The previous White House Administration was not interested in helping
the Forest Service out by reinstating them, so our new Administration is
finally taking up the cause and returning this valuable tool to the
hands of forest managers.
APPEALS:
The appeals processes for the Forest Service and BLM are fraught with
opportunities for organized special interests to monkey-wrench perfectly
sound and justifiable forest projects. The fear of appeals and
litigation has lead the Forest Service, for example, to spend 40% of its
time and money “bulletproofing” projects against such challenges,
often without success. What’s worse about these frivolous appeals
is that many of them succeed on the basis of paperwork or procedural
errors -- NOT
because something bad would have happened to the environment as a result
of a proposed project. For this reason, the new proposal would
prevent people and groups from filing last-minute, shotgun-type appeals. Those
wishing to file an appeal will have had to participated in the public
input process from the start, and would not be allowed to file an appeal
on an issue they had not raised in a prior comment letter. This
gives the Forest Service and BLM the opportunity to address people’s
concerns before the project is
finalized; right now, they don’t always have that opportunity.
PLANNING
REGULATIONS: Each National Forest has what’s called a Forest
Plan; these are the ‘programmatic’ documents the Forest Service uses
to set goals and objectives for their particular forest over the next 10
to 15 years.
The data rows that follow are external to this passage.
Simulation summary

Formula, Symmetry, System, Theory, Remark, Formation energy from the elements [eV per atom], lab value
Ca₂CdS₄Sn, "P4/mmm, #123", -, PBE, -, -1.29, -
CuH4GaO4, P2/m, -, MACE-MPA-0 (machine-learned potential), doubtful: it includes the strain energy of another functional's geometry, -1.11, -
Ge2Bi2STe4, Cm, -, r²SCAN, doubtful: it includes the strain energy of another functional's geometry, -0.11, -
ordered Sc₀.₅Al₀.₅N, "C2/m, #12", -, PBEsol, -, -1.58, -
Mg₇SSeTe₅, "Cm, #8", -, LDA, -, -0.97, -
Gd2Ni8P, Amm2, -, PBE+U, -, -0.50, -
TaWCo4, F-43m, spins ferromagnetic, PBE, -, -0.09, -
C₂TaV, "P4/mmm, #123", -, r2SCAN+rVV10, -, -0.63, -
MoO₉W₂, "Cmmm, #65", -, LDA, doubtful: it includes the strain energy of another functional's geometry, -2.39, -
CaMg₂Pb, "P4/mmm, #123", -, LDA, doubtful: it includes the strain energy of another functional's geometry, -0.15, -
CaCdHg₆S₈, "P-42m, #111", -, PBE, -, -0.40, -
ordered WS₀.₇₅SeTe₀.₂₅, "P3m1, #156", -, PET-OMAD-S (machine-learned potential), doubtful: it includes the strain energy of another functional's geometry, -0.61, -
ordered VS₁.₅Te₀.₅, "P3m1, #156", -, PBE+D3(BJ), -, -0.80, -
BrCs₂PPb, "Cmmm, #65", -, r²SCAN, -, -0.74, -
MoO₆Te, "Pmm2, #25", -, PBE, -, -1.30, -
Mo4S4SeTe3, Pm, -, PBE+D3(BJ), -, -0.67, -
As₂BiGa₂In, "P3m1, #156", -, PET-OMAD-S (machine-learned potential), -, -0.12, -
EuLa₂Ni₃Zn, "Cmcm, #63", -, PBE+U, -, -0.28, -
MnFe2Co, Pmmm, -, PBE, -, 0.02, -
NbN (niobium mononitride), "P6₃mc, #186", -, PBE, doubtful: it includes the strain energy of another functional's geometry, -0.78, "NbN (phase not stated): formation enthalpy = -59 kcal/mol, or -1.28 eV/atom (298 K)"
FeO₂Zn, "P-6m2, #187", -, vdW-DF-cx, not the ground state, -1.29, -
ordered NbSSe₀.₅Te₀.₅, "P3m1, #156", -, PBE+D3(BJ), -, -0.90, -
Ca2ZrHfO6, R3m, -, SCAN, doubtful: it includes the strain energy of another functional's geometry, -3.58, -
Sb₃Te₄, "P6₃/m, #176", -, PBEsol, -, 0.04, -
DFT results

1. PtPdAu2 intermetallic (P2/m, #10), +1.5% strain applied along the [001] axis: DFT-PBE V/N 16.7 Å^3/atom
2. indium aluminum oxide (InAlO3) (R3m, #160), biaxially strained by -1% in the (11-20) plane: AM05 V/N 11.0 Å^3/atom
3. In2GeSiO7 (C2/m, #12), C2/m atomic arrangement with 100% mixed pairs: DFT-PBE V/N 12.9 Å^3/atom
4. In4PN3 (P-43m): PBE+D3 V/N 18.4 Å^3/atom
5. iron platinum boride (Fe2PtB2) (Cmcm, #63): DFT-PBE V/N 9.9 Å^3/atom
6. lead zirconate (PbZrO3) (Amm2, #38): DFT-r2SCAN V/N 14.7 Å^3/atom [measured: volume = 14.36 Å³/atom (diffraction)]
7. WMoS3Se (P3m1, #156), biaxially strained by -2% in the (0001) plane: MACE-MPA-0+D3(BJ) (machine-learned potential) V/N 17.9 Å^3/atom
8. rocksalt barium selenide (Fm-3m, #225): PET-OMat-S+D3(BJ) (machine-learned potential) V/N 36.1 Å^3/atom [measured: volume = 35.94 Å³/atom (diffraction)]
9. W4S3Se2Te3 (Pm): optB88-vdW V/N 23.7 Å^3/atom
10. AlBP2 (P3m1): DFT-PBEsol V/N 15.8 Å^3/atom
11. TaWCN (Pmm2, #25), +1.5% strain applied along the [001] axis: DFT-PBE V/N 10.9 Å^3/atom
12. CsCl-type ruthenium aluminide, biaxially strained by -1% in the (111) plane: CHGNet 0.3.0 (machine-learned potential) V/N 13.4 Å^3/atom [measured: unstrained RuAl (Pm-3m): volume = 13.39 Å³/atom (diffraction)]
13. thallium titanium sulfide (TlTi5S8) (C2/m, #12), biaxially strained by +2.4% in the (001) plane: DFT-PBEsol V/N 18.3 Å^3/atom
14. otavite (cadmium carbonate): DFT-r2SCAN V/N 11.6 Å^3/atom [measured: volume = 11.39 Å³/atom (diffraction)]
15. 4H-ZnS (P63mc), started as P63mc (form 2): Stillinger-Weber (force field) V/N 19.7 Å^3/atom [measured: volume = 19.81 Å³/atom (4-layer polytype, diffraction)]
16. lithium niobium bismuth oxide (Li2NbBiO6) (R3, #146): SevenNet-0 (machine-learned potential) V/N 12.4 Å^3/atom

Forest planning decisions affect EVERYONE -- not just
recreationists or
grazers or timber -- everyone, because forest plans are the point at
which the Forest Service decides what balance of multiple uses they
think is appropriate for their forest. Right now, the planning
regulations are a maze of ambiguous and conflicting requirements -- a
process full of holes into which lawsuits can easily be inserted to
eliminate your rights to the benefits that public lands can provide. The
proposed revision of the Planning Regulations clarifies the wishy-washy
concepts, sets clear goals for the Forest Service to meet, and empowers
the Forest Service to return active multiple-use management to our
public landscape through ambitious goal-setting.